Space Governance
In recent years the Centre has expanded its focus on global governance so as to include the governance of the relations between states in carrying out activities of scientific exploration and various other uses of outer space, including the commercial exploitation and militarisation thereof. In keeping with the developments in the burgeoning areas of space tourism, space ‘weaponization’ and terrestrial applications of advanced satellite technology, the research activities of the Centre are structured around three sub-themes.
A first sub-theme addresses the rapidly developing sector of commercial uses of space and space tourism/transport. In an era when access to space is no longer the exclusive remit of institutional actors, and when even these actors are increasingly reliant on commercial operators for their needs with regard to space transportation, a number of new governance questions arise. These questions, along with those stemming from the parallel development of commercial space tourism, are the prime research topics of this sub-theme.
A second sub-theme of the Centre's space governance research activities is concerned with the militarisation of space. Whereas the military potential of space and space technologies has been evident ever since the beginning of the space era, the post-Cold War context has brought about a dramatic increase in the number of players in this arena. This evolution poses new political, legal and governance challenges as states’ national security interests must be reconciled with existing space law and jus in bello.
A third and final sub-theme revolves around the industrial exploitation of the plenitude of natural resources found in outer space and on or underneath the surface of celestial bodies in the solar system. The theoretical groundwork of the research undertaken in the context of this sub-theme is aimed at bringing about possible means of formulating concrete, practical improvements in the legal and political framework for cooperation between states and international organizations in the utilization of scarce and highly valuable space resources.

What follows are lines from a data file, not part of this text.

Simulation summary

| Formula | Space group | System | Method | Remark | Calculated band gap [eV] | measured |
|---|---|---|---|---|---|---|
| LaY$_3$Fe$_4$C$_4$ | I4mm, tetragonal | - | optB86b-vdW+U | - | 0.00 | - |
| Bi$_4$Te$_3$O$_4$ | Amm2, orthorhombic | - | HSE12+SOC | - | 0.00 | - |
| TiHfSb | I4mm | on the lattice of TiNbSb | vdW-DF3-opt2 | - | 0.00 | - |
| Nb$_3$Mo$_2$WB$_6$ | C2, monoclinic | - | HISS | - | 0.00 | - |
| Ca$_2$SnS$_4$ | Pbam, orthorhombic | - | PBEsol | - | 0.68 | Ca2SnS4 (orthorhombic): band gap = 2.32 eV |
| CuAl | Pm-3m, cubic | - | HSE06 | - | 0.00 | CuAl (C2/m): band gap = 0 eV (metallic, no gap) |
| wurtzite magnesium telluride | - | uniaxial [11-20] strain of -3%, laterally clamped | HSE06 | - | 3.35 | unstrained MgTe (β, wurtzite, P63mc): band gap = 3.49 eV (direct) |
| Zr$_2$RuSi$_2$ | Immm, orthorhombic | - | PBEsol+DMFT | - | 0.00 | - |
| Sb$_2$CrO$_2$S$_3$ | I4/mmm, tetragonal | - | PBEsol | - | 0.00 | - |
| ScIn$_3$ | I4/mmm, tetragonal | - | HSEsol | - | 0.00 | - |
| ZrTiNSe | P-6m2 | - | HSE06 | - | 0.00 | - |
| Ca$_4$TeSBr$_2$ | P2/m, monoclinic | - | optPBE-vdW | - | 0.00 | - |
| Al5N2PAs2 | R3m | - | HSEsol | - | 0.00 | - |
| PtS | P42/mmc | - | PBEsol | - | 0.52 | band gap = 1.4 eV (powder, diffuse reflectance) |
| Ba$_2$YSbO$_6$ | R-3, rhombohedral | with the lattice vectors of Ba$_2$BiSbO$_6$ | PBEsol0 | - | 5.85 | - |
| HfZnAl$_2$ | I4/mmm, tetragonal | with the lattice vectors of TaZnAl$_2$ | HSE06 | - | 0.00 | - |
| InAl2NAs2 | Cm | at 12 GPa | r2SCAN-L | - | 0.00 | - |
| MgHgS2 | R3m | - | HSE06 | - | 1.65 | - |
| RbInAsH | P3m1, trigonal | - | DD-r2SCANH | - | 1.60 | - |
| In2Ge2O7 | C2/m | on the lattice of Y2Ge2O7 | r2SCAN+D3(BJ) | - | 2.05 | unstrained In2Ge2O7 (C2/m): band gap = 4.43 eV |
| platinum disulfide | Fd-3m, cubic | - | PBEsol | - | 1.28 | PtS2 (P-3m1): band gap = 0.95 eV (layer-type structure) |
| SbCrF$_6$ | R-3, rhombohedral | - | HSE06 | doubtful: it relaxed to a cell whose proportions differ from the given one's by over 8% | 4.35 | - |
| Cd$_2$SnGeAs$_4$ | I-4, tetragonal | - | HSE06 | - | 0.34 | - |
| rock salt strontium oxide | Fm-3m, cubic | uniaxial [001] strain of +2.25%, laterally clamped | SCAN | - | 3.76 | unstrained SrO (Fm-3m): band gap = 5.7 eV |
| CsClF$_6$ | R-3m, rhombohedral | -2% [11-20] uniaxial strain | LDA | - | 3.18 | - |
| GeSe2 | C2221 | on the lattice of SiSe2 | PBEsol | - | 1.08 | unstrained GeSe2 (P21/c): band gap = 2.74 eV (at an unstated temperature) |
| TiNbRu$_2$ | P4/mmm, tetragonal | sheared by +3.6% between the [100] and [001] axes | WC | - | 0.00 | - |
| TlPN2 | Fd-3m | on the lattice of CsPN2 | GAM | - | 1.23 | - |
| Mg₂Cd₄TeSSe₄ | C2/m | - | r2SCAN+D3(BJ) | doubtful: the gap is so narrow that the bands may be crossed or inverted | 0.04 | - |
| MoCoAl$_5$ | P4/mmm, tetragonal | - | HSE06 | - | 0.00 | - |
| HgGaAlSe$_4$ | I-4, tetragonal | - | HISS | - | 2.63 | - |
| VW | Pm-3m, cubic | SL with (m, n) = (1, 1) | HSE06 | - | 0.00 | - |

As output of the Centre’s focus on space governance, 2010 has seen the completion of the SP4ESP (Space Procurement for the European Space Policy) research project, which started in the summer of the previous year. Over the course of this project, the Centre collaborated with colleagues from the University of Cologne and the Charles University of Prague in an attempt to resolve the divergence in approach with respect to procurement that has plagued European Space Governance ever since the start of cooperation between the EU and ESA. The results of this study, carried out under the expert supervision of professors Stephan Hobe, Jan Wouters and Mahulena Hoffmann, were presented to DG Enterprise of the European Commission and to its European Space Policy Expert Group in September of 2010. A published version of this study is forthcoming with Lit Verlag as A Coherent European Procurement Law and Policy for the Space Sector – Towards a Third Way.